New York, Dec. 12 - Pinnacle Entertainment Inc.'s $300 million credit facility (B1/B+) allocated and broke for trading on Friday with the institutional paper immediately moving up to levels in the 101 area, according to market sources.

"It straddles 101 on both sides," one trader said regarding the bid/offer on the term loan portion of the facility.

The institutional tranche consists of a $146 million funded term loan B and a $79 million delayed draw term loan B with a commitment fee of 125 basis points. The company has until Sept. 30, 2004 to draw on the term loan.

Both the term loan B and the delayed draw term loan underwent some changes this past Monday, including an increase in size and a reduction in pricing by 25 basis points to Libor plus 350 basis points due to overwhelming demand. Originally, the draw term loan was sized at $140 million with price talk of Libor plus 375 basis points, and the delayed draw term loan was sized at $75 million with price talk of Libor plus 375 basis points.

Proceeds from the institutional paper are being used to refinance the company's existing facility, which was obtained to fund the Lake Charles project as well as a project in Belterra. However, a good portion of the project financing was being kept in a reserve account. So, with this upsized deal, the company is basically increasing what they have in that reserve account without having to draw on the proposed revolver as much as they previously anticipated, giving Pinnacle greater flexibility, a source close to the deal told Prospect News.

The credit facility also contains a $75 million revolver with an interest rate of Libor plus 350 basis points, which was left unchanged since launching in November.

Lehman Brothers and Bear Stearns are joint bookrunners and joint lead arrangers on the deal, with Lehman listed on the left and acting as administrative agent and Bear acting as syndication agent.

Closing on the Las Vegas gaming company's facility is anticipated to occur early next week.

In follow-up news, Mission Energy Holdings International Inc. closed on its $800 million three-year term loan B that was offered to investors at 991/2, carries an interest rate of Libor plus 500 basis points and contains a 2% Libor floor.

The deal had originally been sized at $700 million and had originally been offered to investors at 99 carrying an interest rate of Libor plus 550 basis points. But since the facility received more than $2 billion in commitments, the deal underwent some changes including the size increase, the reverse flex in pricing and the increase in the offer price.

The 2% Libor floor remained intact throughout syndication.

The loan is intended to provide bridge financing to asset sales, including the sale of some or all of the company's international operations, depending upon, among other things, market prices.

Security is 65% of the stock of MEC International and notes receivable totaling about $286 million at Sept. 30 held by Mission Energy Holdings International and EME UK International LLC.

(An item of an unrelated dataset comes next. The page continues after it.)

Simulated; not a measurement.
{"formula": "Na2SnSiO4(CO3)", "space_group": "P2_1/m", "property": "refractive index and optical absorption", "method": {"name": "r²SCAN by independent particles, moved to HSE06's gap, without excitons, local fields, phonons or spin–orbit coupling", "program": "dft", "known_error": "In our tests on 54 crystals with direct gaps over 1.2 eV, it missed the refractive index measured below the gap by 3% on average, while Abbe numbers were about a quarter too high, and absorption near the edge was often only half the measured."}, "notes": ["The remaining notes are on the crystal's structure and ground state.", "The gap in r²SCAN is typically 20 to 30% too narrow, by our tests."], "values": {"refractive_index_at_long_wavelengths": 1.58, "electronic_permittivity": 2.49, "refractive_index_at_589_nm": 1.59, "refractive_index_at_589_nm_by_polarisation": {"along b": 1.56, "nearly perpendicular to the bc plane": 1.59, "at 3° from c": 1.63}, "birefringence_at_long_wavelengths": 0.072, "birefringence_at_589_nm": 0.075, "abbe_number": 57, "onset_of_direct_absorption_at_1_per_μm_eV": 6.17, "onset_above_band_gap_eV": 0.94, "onset_of_direct_absorption_at_10_per_μm_eV": 6.82, "direct_absorption_at_589_nm_per_μm": 0, "efficiency_of_an_ideal_solar_cell_0.5_μm_thick_by_direct_absorption_percent": 0.0}, "structure": {"cell": {"a": 5.246, "b": 6.63, "c": 9.069, "beta": 91.2}, "sites": [["Na", "4f", 0.2392, 0.0081, 0.2757], ["Sn", "2e", 0.2068, 0.25, 0.8597], ["Si", "2e", 0.7121, 0.25, 0.0753], ["C", "2e", 0.2754, 0.25, 0.5776], ["O", "2e", 0.049, 0.25, 0.6336], ["O", "2e", 0.3188, 0.25, 0.4437], ["O", "2e", 0.3987, 0.25, 0.0549], ["O", "2e", 0.4617, 0.25, 0.6789], ["O", "2e", 0.8333, 0.25, 0.9109], ["O", "4f", 0.1957, 0.5527, 0.8332]], "relaxed_in": "r²SCAN", "starting_structure": "a calculated one from the Materials Project"}, "ground_state": {"method": "r²SCAN", "program": "dft", "energy_above_hull_meV_per_atom": 26, "magnetic_order": "none"}, "notes_on_the_results": {"notes": ["Every transition is moved up by 1.19 eV, which makes the least direct gap 5.24 eV, as in HSE06. That is also its band gap.", "The transition across r²SCAN's least direct gap, at Γ, is forbidden or nearly so: its Kane energy 2|p|²/m is under 0.01 eV. The first transition at that point whose mean Kane energy is 1 eV or more lies 1.47 eV higher.", "Direct absorption that is under 1 per μm, but can still matter in a thick piece, begins at the least direct gap of 5.24 eV.", "Some polarisation reaches 1 per μm at 5.99 eV, and at 6.29 eV all of them do, a spread of 0.30 eV. The first polarisation lies along b and the last at 38° from c, 90° apart.", "Up to 12 eV, the mean ε₂, smoothed by 0.1 eV, has peaks of 1.3 at 7.3 eV, 2.6 at 9.3 eV and 2.2 at 10.9 eV.", "The onsets share the error of HSE06's gap. In our tests on crystals other than halides to which it gave 4 to 6 eV, HSE06 missed 14 measured band gaps by 0.4 eV on average, nearly always too narrow, and 28 edges of absorption by as much, either way."]}, "run_times": {"this_property": ["HSE06 single point with band energies (24 atoms, 16 k-points, bands at 4 k-points): 9 s on 16 vCPUs (AMD EPYC).", "r²SCAN single point with independent-particle optics (24 atoms, 75 k-points, 152 bands, k·p interpolation between the k-points): 32 s on 16 vCPUs (Intel Xeon).", "r²SCAN single point with independent-particle optics (24 atoms, 75 k-points, 1 k-point for the optics, 41 empty bands): 7 s on 16 vCPUs (AMD EPYC).", "Together these used 13 vCPU-minutes."]}}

Net proceeds from the loan were used to make an equity contribution of about $550 million in Edison Mission Midwest Holdings, which, combined with cash on hand, was used to repay Edison Mission Midwest Holdings' $781 million debt due on Dec. 11. Remaining net proceeds were used to make a deposit of cash collateral of about $67 million under a new letter-of-credit facility obtained by Midwest Generation EME LLC and to repay about $160 million of debt of a foreign subsidiary under the Coal and CapEx facility.

Midwest Generation EME's letter-of-credit facility, which also just closed, is sized at $100 million and carries a tenor of three years. Citibank is the issuing bank on the deal.

Under the terms of this letter-of-credit facility, Midwest Generation EME is required to deposit cash in a bank account to cash collateralize any letters of credit that may be outstanding under it, according to a filing with the Securities and Exchange Commission.

Citigroup, Credit Suisse First Boston, JPMorgan Chase Bank and Lehman Brothers Inc. provided the commitment for the deal.

Mission Energy is a subsidiary of the Rosemead, Calif.-based energy company Edison Mission Energy.